Multi Destination Trips dataset for research purposes - fully anonymized, sampled, limited

Primary LanguageJupyter Notebook

Intro


Booking.com provides a unique dataset based on millions of real anonymized bookings to encourage the research on sequential recommendation problems. Many travelers go on trips which include more than one destination. Our mission at Booking.com is to make it easier for everyone to experience the world, and we can help to do that by providing real-time recommendations for what their next in-trip destination will be. By making accurate predictions, we help deliver a frictionless trip planning experience. The main challenge is to use a dataset based on millions of real anonymized accommodation reservations to come up with a strategy for making the best recommendation for their next destination in real-time.

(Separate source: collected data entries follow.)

Relaxed structures: P4/mmm TiAl(101) on Pnma SnSe(100)

8 cells of TiAl(101) on 6 of SnSe(100), with [10-1] along [012]; the film is strained by +2.2% and +0.4% in the plane and −0.3% along its normal. The learned potential PET-MAD placed the film on the substrate, for up to three pairs of terminations. DFT then relaxed up to 6 Å on each side of the interface, with the rest of the substrate held and the rest of the film rigid, and the same atoms of each slab alone.

The strained slab of P4/mmm TiAl(101) alone (40 Al and 40 Ti atoms), relaxed in r2SCAN+rVV10:
80
Lattice="4.1122 9.2161 0 -12.3366 0 0 0 0 22.4" pbc="T T F"
Al -1.437 1.02 6.553
Al -4.007 2.172 6.553
Al -6.577 3.324 6.553
Al -9.148 4.476 6.553
Al 0.619 5.628 6.553
Al -1.951 6.78 6.553
Al -4.521 7.932 6.553
Al -7.091 9.085 6.553
Ti -6.314 0.462 6.667
Ti -8.884 1.614 6.667
Ti 0.882 2.766 6.667
Ti -1.688 3.918 6.667
Ti -4.258 5.07 6.667
Ti -6.829 6.222 6.667
Ti 2.939 7.374 6.667
Ti 0.368 8.526 6.667
Ti -9.528 0.157 8.905
Al -4.642 0.739 8.89
Ti 0.238 1.309 8.905
Al -7.212 1.891 8.89
Ti -2.332 2.461 8.905
Al -9.782 3.043 8.89
Ti -4.902 3.613 8.905
Al -0.015 4.195 8.891
Ti -7.472 4.765 8.905
Al -2.585 5.347 8.89
Ti 2.294 5.917 8.905
Al -5.156 6.499 8.89
Ti -0.276 7.069 8.905
Al -7.726 7.651 8.89
Ti -2.846 8.221 8.905
Al 2.041 8.803 8.89
Al -7.862 0.434 11.197
Ti -2.979 1.01 11.197
Al -10.432 1.586 11.197
Ti -5.549 2.162 11.197
Al -0.665 2.738 11.197
Ti -8.119 3.314 11.197
Al -3.236 3.89 11.197
Ti 1.648 4.466 11.197
Al -5.806 5.042 11.197
Ti -0.922 5.618 11.197
Al -8.376 6.194 11.197
Ti -3.493 6.77 11.197
Al 1.391 7.346 11.197
Ti -6.063 7.922 11.197
Al -1.179 8.498 11.197
Ti 3.704 9.075 11.197
Al -11.085 0.117 13.499
Ti -6.202 0.691 13.475
Al -1.319 1.269 13.499
Ti -8.772 1.843 13.475
Al -3.889 2.421 13.499
Ti 0.995 2.995 13.475
Al -6.459 3.573 13.499
Ti -1.576 4.147 13.475
Al -9.029 4.725 13.499
Ti -4.146 5.299 13.475
Al 0.737 5.877 13.499
Ti -6.716 6.451 13.475
Al -1.833 7.029 13.499
Ti 3.051 7.603 13.475
Al -4.403 8.181 13.499
Ti 0.48 8.755 13.475
Ti -9.425 0.373 15.738
Ti 0.342 1.525 15.738
Ti -2.228 2.677 15.738
Ti -4.798 3.829 15.738
Ti -7.369 4.981 15.738
Ti 2.398 6.133 15.738
Ti -0.172 7.285 15.738
Ti -2.742 8.437 15.738
Al -4.535 0.967 15.855
Al -7.105 2.119 15.855
Al -9.675 3.271 15.855
Al 0.091 4.423 15.855
Al -2.479 5.575 15.855
Al -5.049 6.727 15.855
Al -7.619 7.879 15.855
Al 2.148 9.031 15.855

Multi-Destination Trip recommendation bar at booking.com

Dataset


The training dataset consists of over a million (1,166,835) of anonymized hotel reservations, based on real data, with the following features:

  • user_id - User ID
  • checkin - Reservation check-in date
  • checkout - Reservation check-out date- created_date - Date when the reservation was made
  • affiliate_id - An anonymized ID of affiliate channels where the booker came from (e.g. direct, some third party referrals, paid search engine, etc.)
  • device_class - desktop/mobile
  • booker_country - Country from which the reservation was made (anonymized)
  • hotel_country - Country of the hotel (anonymized)
  • city_id - city_id of the hotel's city (anonymized)
  • utrip_id - Unique identification of user's trip (a group of multi-destinations bookings within the same trip).

Each reservation is a part of a customer's trip (identified by utrip_id) which includes consecutive reservations. The evaluation dataset is constructed similarly (378,667 reservations), however the city_id (and the country) of the final reservation of each trip is concealed and requires a prediction.

Citing


Booking.com Multi-Destination Trips Dataset is published as a resource paper at SIGIR '21. Please refer to dataset in research publications in the following format:

Dmitri Goldenberg and Pavel Levin. 2021. Booking.com Multi-Destination Trips Dataset. In Proceedings of the 44th International ACM SIGIR Conference on Research and Development in Information Retrieval (SIGIR ’21), July 11–15, 2021, Virtual Event, Canada.

BibTex:

@inproceedings{goldenberg2021dataset,
 author =    {Goldenberg, Dmitri  and Levin, Pavel},
 title =     {Booking.com Multi-Destination Trips Dataset},
 booktitle = {Proceedings of the 44th International ACM SIGIR Conference on Research and Development in Information Retrieval (SIGIR ’21)},
 year =      {2021},
 doi  =      {10.1145/3404835.3463240}}

For more details, please refer to Booking.com challenge website and the Booking.ai blog.

Attachments


  • train_set.csv - Training dataset
  • test_set.csv - Validation test set data (with a concealed last destination) as used in Booking.com WSDM WebTour challenge
  • ground_truth.csv - The true values of the test set
  • submission.csv - an example submission for the test data
  • evaluation_demo.ipynb - a Jupyter notebook exampling train set loading, submission generation for test set and evaluation function

Terms and Conditions


  • The dataset is a property of Booking.com and may not be reused for commercial purposes.
  • The dataset may not be used in a manner that is harmful or competitive in nature with Booking.com or Booking Holdings.
  • The dataset may not be used in any manner or for any purpose that may violate any law or regulation.